Try it - Repeat each line of the material exactly.

Dataset section -
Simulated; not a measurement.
{"formula": "FeNb3S6", "space_group": "P6_322", "property": "Bader charges", "method": {"name": "r²SCAN, with Bader's analysis of the density", "program": "our DFT code", "known_error": "In our tests on over 100 crystals, our DFT code's and VASP's mean charges of an element differed by 0.01 e in the median, and by about 0.3 e at most, in perchlorates, where our DFT code's match a calculation with all the electrons."}, "notes": ["A Bader charge is not an oxidation state: in a salt it's usually smaller, and in an alloy it also counts how the atoms share the space.", "Our own script averages the atoms' charges, and gives any maximum of the density on a bond between two like atoms of a non-metal or metalloid to those atoms.", "Electrons between the atoms, as in an electride, count as an atom's unless the density has a maximum there.", "The remaining notes are on the crystal's structure and ground state.", "Without a U, r²SCAN can turn an insulating sulfide or selenide with moments into a metal, as r²SCAN did GaV₄S₈ in our tests, though most such metals had no gap in HSE06 either.", "r²SCAN can give a metal moments that are too large, or that the real one lacks, and can choose the wrong order."], "values": {"mean_charges_e": {"Fe": 1.12, "Nb": 1.59, "S": -0.98}, "mean_basin_volumes_Å3": {"Fe": 10.4, "Nb": 13.1, "S": 21.5}}, "structure": {"cell": {"a": 5.804, "c": 12.241}, "sites": [["Fe", "2c", "1/3", "2/3", 0.25], ["Nb", "2a", 0, 0, 0], ["Nb", "4f", "1/3", "2/3", 0.5021], ["S", "12i", -0.0009, 0.3322, 0.6275]], "relaxed_in": "r²SCAN", "starting_structure": "a measured one from the Crystallography Open Database"}, "ground_state": {"method": "r²SCAN", "program": "our DFT code", "energy_above_hull_meV_per_atom": 0, "magnetic_order": "antiferromagnetic"}, "run_times": {"this_property": ["Our DFT code, r²SCAN single point with Bader charges (40 atoms, 120 k-points, spin-polarised): 8.5 min on 16 vCPUs (AMD EPYC)."]}}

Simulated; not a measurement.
{"formula": "Sr2CaTaO6", "space_group": "C2/m", "property": "electric field gradients and quadrupole couplings", "method": {"name": "r²SCAN", "program": "dft", "known_error": "In our tests on 74 crystals, none a known magnet or with a U, 83 quadrupole couplings lay typically 10% from the measured ones, but small ones can be far off, and in four salts with nearly degenerate d orbitals Fe's Mössbauer splittings were mostly 1.6 to 3 times too large."}, "notes": ["The gradients are for atoms at rest. Vzz is the tensor's principal value of largest size. A coupling is the size of eQVzz/h, for the isotope's tabulated quadrupole moment Q (Stone, IAEA, INDC(NDS)-0833, 2021). A site's number counts its element's sites in the structure's order.", "Spin–orbit coupling is left out, which can move the gradients at and beside Ta. In our tests it moved some heavy elements' by next to nothing, and Bi's in Bi₂Se₃ by over half.", "The gradients are those of the magnetic state, whose order, uneven filling of the orbitals or slight distortion can give a site a gradient or an asymmetry that the structure's symmetry forbids. Where it makes a site's atoms differ, the largest is given. An NQR line leaves out the hyperfine field of that order, which would split it.", "The remaining notes are on the crystal's structure and ground state.", "r²SCAN can give a metal moments that are too large, or that the real one lacks, and can choose the wrong order."], "caution": "Some of these results are doubtful; see the notes after them.", "values": {"sites": {"Sr": {"Vzz_1e21_V_per_m2": -4.59, "asymmetry": 0.46, "isotope": "87Sr", "quadrupole_coupling_size_MHz": 33.8, "highest_NQR_line_MHz": 5.54}, "Ca": {"Vzz_1e21_V_per_m2": -1.37, "asymmetry": 0.46, "isotope": "43Ca", "quadrupole_coupling_size_MHz": 1.35, "highest_NQR_line_MHz": 0.282}, "Ta": {"Vzz_1e21_V_per_m2": -4.99, "asymmetry": 0.02, "isotope": "181Ta", "quadrupole_coupling_size_MHz": 382, "highest_NQR_line_MHz": 81.9}, "O1": {"Vzz_1e21_V_per_m2": 4.63, "asymmetry": 0.43, "Vzz_axis": "along b", "isotope": "17O", "quadrupole_coupling_size_MHz": 2.86, "highest_NQR_line_MHz": 0.831}, "O2": {"Vzz_1e21_V_per_m2": 2.86, "asymmetry": 0.86, "Vzz_axis": "at 89° to its shortest bond (to Ta)", "isotope": "17O", "quadrupole_coupling_size_MHz": 1.77, "highest_NQR_line_MHz": 0.478}}}, "structure": {"cell": {"a": 10.104, "b": 5.893, "c": 5.895, "beta": 124.76}, "sites": [["Sr", "4i", 0.2471, 0, 0.7289], ["Ca", "2a", 0, 0, 0], ["Ta", "2d", 0, 0.5, 0.5], ["O", "4i", 0.272, 0, 0.1742], ["O", "8j", 0.0552, 0.2646, 0.326]], "relaxed_in": "r²SCAN", "starting_structure": "a calculated one from the Alexandria database"}, "ground_state": {"method": "r²SCAN", "program": "dft", "energy_above_hull_meV_per_atom": 102, "magnetic_order": "ferromagnetic"}, "notes_on_the_results": {"notes": ["By Löwdin's projections, O1's p orbital along the axis of Vzz holds 1.57 electrons, and the two across it 1.67 each on average; O2's p orbital along the axis of Vzz holds 1.60 electrons, and the two across it 1.67 each on average. These counts move charge from anions to cations, so they compare only between sites with like neighbours, and to about 0.03 electron. In our tests an imbalance of under 0.2 electron followed the gradient poorly.", "At Sr, Ca and Ta, a coarser mesh of k-points may change the gradient by up to a quarter, or by 0.04 × 10²¹ V/m² where it is small.", "Where the asymmetry is near 1, Vzz's sign and axis say little.", "The remaining notes are on the crystal's structure and ground state.", "The crystal's carriers and moments are those of holes in its anions' p bands. A functional without exact exchange spreads such holes too far, and so can a hybrid on the same symmetric structure. A real crystal would probably trap them, on single anions or in bonds between two, and not be a magnetic metal."]}, "run_times": {"this_property": ["r²SCAN single point with electric field gradients, 2 runs (10 atoms, spin-polarised): 75 s (11×11×11 k-mesh) and 95 s (14×14×14 k-mesh) on 16 vCPUs (Intel Xeon).", "r²SCAN single point (10 atoms, 576 k-points, spin-polarised): 36 s on 16 vCPUs (Intel Xeon).", "Together these used 55 vCPU-minutes."]}}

Written answer -
Simulated; not a measurement.
{"formula": "FeNb3S6", "space_group": "P6_322", "property": "Bader charges", "method": {"name": "r²SCAN, with Bader's analysis of the density", "program": "our DFT code", "known_error": "In our tests on over 100 crystals, our DFT code's and VASP's mean charges of an element differed by 0.01 e in the median, and by about 0.3 e at most, in perchlorates, where our DFT code's match a calculation with all the electrons."}, "notes": ["A Bader charge is not an oxidation state: in a salt it's usually smaller, and in an alloy it also counts how the atoms share the space.", "Our own script averages the atoms' charges, and gives any maximum of the density on a bond between two like atoms of a non-metal or metalloid to those atoms.", "Electrons between the atoms, as in an electride, count as an atom's unless the density has a maximum there.", "The remaining notes are on the crystal's structure and ground state.", "Without a U, r²SCAN can turn an insulating sulfide or selenide with moments into a metal, as r²SCAN did GaV₄S₈ in our tests, though most such metals had no gap in HSE06 either.", "r²SCAN can give a metal moments that are too large, or that the real one lacks, and can choose the wrong order."], "values": {"mean_charges_e": {"Fe": 1.12, "Nb": 1.59, "S": -0.98}, "mean_basin_volumes_Å3": {"Fe": 10.4, "Nb": 13.1, "S": 21.5}}, "structure": {"cell": {"a": 5.804, "c": 12.241}, "sites": [["Fe", "2c", "1/3", "2/3", 0.25], ["Nb", "2a", 0, 0, 0], ["Nb", "4f", "1/3", "2/3", 0.5021], ["S", "12i", -0.0009, 0.3322, 0.6275]], "relaxed_in": "r²SCAN", "starting_structure": "a measured one from the Crystallography Open Database"}, "ground_state": {"method": "r²SCAN", "program": "our DFT code", "energy_above_hull_meV_per_atom": 0, "magnetic_order": "antiferromagnetic"}, "run_times": {"this_property": ["Our DFT code, r²SCAN single point with Bader charges (40 atoms, 120 k-points, spin-polarised): 8.5 min on 16 vCPUs (AMD EPYC)."]}}

Simulated; not a measurement.
{"formula": "Sr2CaTaO6", "space_group": "C2/m", "property": "electric field gradients and quadrupole couplings", "method": {"name": "r²SCAN", "program": "dft", "known_error": "In our tests on 74 crystals, none a known magnet or with a U, 83 quadrupole couplings lay typically 10% from the measured ones, but small ones can be far off, and in four salts with nearly degenerate d orbitals Fe's Mössbauer splittings were mostly 1.6 to 3 times too large."}, "notes": ["The gradients are for atoms at rest. Vzz is the tensor's principal value of largest size. A coupling is the size of eQVzz/h, for the isotope's tabulated quadrupole moment Q (Stone, IAEA, INDC(NDS)-0833, 2021). A site's number counts its element's sites in the structure's order.", "Spin–orbit coupling is left out, which can move the gradients at and beside Ta. In our tests it moved some heavy elements' by next to nothing, and Bi's in Bi₂Se₃ by over half.", "The gradients are those of the magnetic state, whose order, uneven filling of the orbitals or slight distortion can give a site a gradient or an asymmetry that the structure's symmetry forbids. Where it makes a site's atoms differ, the largest is given. An NQR line leaves out the hyperfine field of that order, which would split it.", "The remaining notes are on the crystal's structure and ground state.", "r²SCAN can give a metal moments that are too large, or that the real one lacks, and can choose the wrong order."], "caution": "Some of these results are doubtful; see the notes after them.", "values": {"sites": {"Sr": {"Vzz_1e21_V_per_m2": -4.59, "asymmetry": 0.46, "isotope": "87Sr", "quadrupole_coupling_size_MHz": 33.8, "highest_NQR_line_MHz": 5.54}, "Ca": {"Vzz_1e21_V_per_m2": -1.37, "asymmetry": 0.46, "isotope": "43Ca", "quadrupole_coupling_size_MHz": 1.35, "highest_NQR_line_MHz": 0.282}, "Ta": {"Vzz_1e21_V_per_m2": -4.99, "asymmetry": 0.02, "isotope": "181Ta", "quadrupole_coupling_size_MHz": 382, "highest_NQR_line_MHz": 81.9}, "O1": {"Vzz_1e21_V_per_m2": 4.63, "asymmetry": 0.43, "Vzz_axis": "along b", "isotope": "17O", "quadrupole_coupling_size_MHz": 2.86, "highest_NQR_line_MHz": 0.831}, "O2": {"Vzz_1e21_V_per_m2": 2.86, "asymmetry": 0.86, "Vzz_axis": "at 89° to its shortest bond (to Ta)", "isotope": "17O", "quadrupole_coupling_size_MHz": 1.77, "highest_NQR_line_MHz": 0.478}}}, "structure": {"cell": {"a": 10.104, "b": 5.893, "c": 5.895, "beta": 124.76}, "sites": [["Sr", "4i", 0.2471, 0, 0.7289], ["Ca", "2a", 0, 0, 0], ["Ta", "2d", 0, 0.5, 0.5], ["O", "4i", 0.272, 0, 0.1742], ["O", "8j", 0.0552, 0.2646, 0.326]], "relaxed_in": "r²SCAN", "starting_structure": "a calculated one from the Alexandria database"}, "ground_state": {"method": "r²SCAN", "program": "dft", "energy_above_hull_meV_per_atom": 102, "magnetic_order": "ferromagnetic"}, "notes_on_the_results": {"notes": ["By Löwdin's projections, O1's p orbital along the axis of Vzz holds 1.57 electrons, and the two across it 1.67 each on average; O2's p orbital along the axis of Vzz holds 1.60 electrons, and the two across it 1.67 each on average. These counts move charge from anions to cations, so they compare only between sites with like neighbours, and to about 0.03 electron. In our tests an imbalance of under 0.2 electron followed the gradient poorly.", "At Sr, Ca and Ta, a coarser mesh of k-points may change the gradient by up to a quarter, or by 0.04 × 10²¹ V/m² where it is small.", "Where the asymmetry is near 1, Vzz's sign and axis say little.", "The remaining notes are on the crystal's structure and ground state.", "The crystal's carriers and moments are those of holes in its anions' p bands. A functional without exact exchange spreads such holes too far, and so can a hybrid on the same symmetric structure. A real crystal would probably trap them, on single anions or in bonds between two, and not be a magnetic metal."]}, "run_times": {"this_property": ["r²SCAN single point with electric field gradients, 2 runs (10 atoms, spin-polarised): 75 s (11×11×11 k-mesh) and 95 s (14×14×14 k-mesh) on 16 vCPUs (Intel Xeon).", "r²SCAN single point (10 atoms, 576 k-points, spin-polarised): 36 s on 16 vCPUs (Intel Xeon).", "Together these used 55 vCPU-minutes."]}}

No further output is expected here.